One of the features of the conference that I took advantage of was the critique with freelance editor Emma Dryden. The manuscript that I submitted, Rat Race, is the same one that I workshop-ed during the retreat with Darcy Pattison.
At first, Emma focused on my synopsis and cover letter which makes sense. After all, these are the pieces that will give some editor or agent a first impression of my work. She liked the story a lot but also pointed out something that I had discovered on the retreat. I need to include more narrative, especially description. She liked how I dropped a few important terms and then forced the reader to continue on to find out exactly what they were. Unfortunately, I may have waited just a bit long.
We also chatted about the fact that my character feels young. This didn’t completely surprise me. He’s supposed to be 12. The manuscript, after all, says so. But the night before when noodling over the story, I had mentally referred to him as 10. “No, he’s 11. I mean 12.”

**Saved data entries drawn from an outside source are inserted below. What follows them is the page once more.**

Relaxed structures: MgLa2Co2

In MgLa2Co2, the spins of the Co atoms were started parallel, alternating in sign from one plane of Co to the next, or absent. Indices refer to the conventional cell of the ordered crystal (Cmmm). The atoms, the lattice and the sizes of the moments relaxed in each state.

MgLa2Co2 (Cmmm), spins ferromagnetic, relaxed in PBEsol (VASP):
{"group": "Cmmm", "cell": {"a": 3.927, "b": 14.386, "c": 4.038}, "sites": [["Co", "4j", 0, 0.2875, 0.5], ["La", "4i", 0, 0.1396, 0], ["Mg", "2c", 0, 0.5, 0.5]]}

MgLa2Co2 (Cmmm), spins alternating (001) planes, relaxed in PBEsol (VASP):
{"group": "Cmmm", "cell": {"a": 3.971, "b": 14.334, "c": 4.029}, "sites": [["Co", "4j", 0, 0.2854, 0.5], ["La", "4i", 0, 0.1394, 0], ["Mg", "2c", 0, 0.5, 0.5]]}

MgLa2Co2 (Cmmm), no spin, relaxed in PBEsol (VASP):
{"group": "Cmmm", "cell": {"a": 3.815, "b": 14.8, "c": 3.968}, "sites": [["Co", "4j", 0, 0.2924, 0.5], ["La", "4i", 0, 0.1426, 0], ["Mg", "2c", 0, 0.5, 0.5]]}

Actually, the story will work with him at 11 so that isn’t horrifying. Part of what brings it down, in terms of age, is the age of the antagonist. His kid sister is only 6. Then Emma lobbed something big at me (this is a paraphrase). “This just now came to me, but why don’t you make his sister his twin?”
The same age.
10 or 11.
That would pull the age back up a bit, easily to 11. It would also increase the tension. He’s now being tormented by a peer. And she’d have to do slightly different things to him, but they could be much sneakier, much more evil. She could be one of the mean girls.
And so went my brain for the rest of the day. Sure, I looked like I was paying attention, but what I was really doing was noodling. What exactly will this mean for my story? I don’t have to do it, but will it make for a stronger story?
I think the answer might just be yes.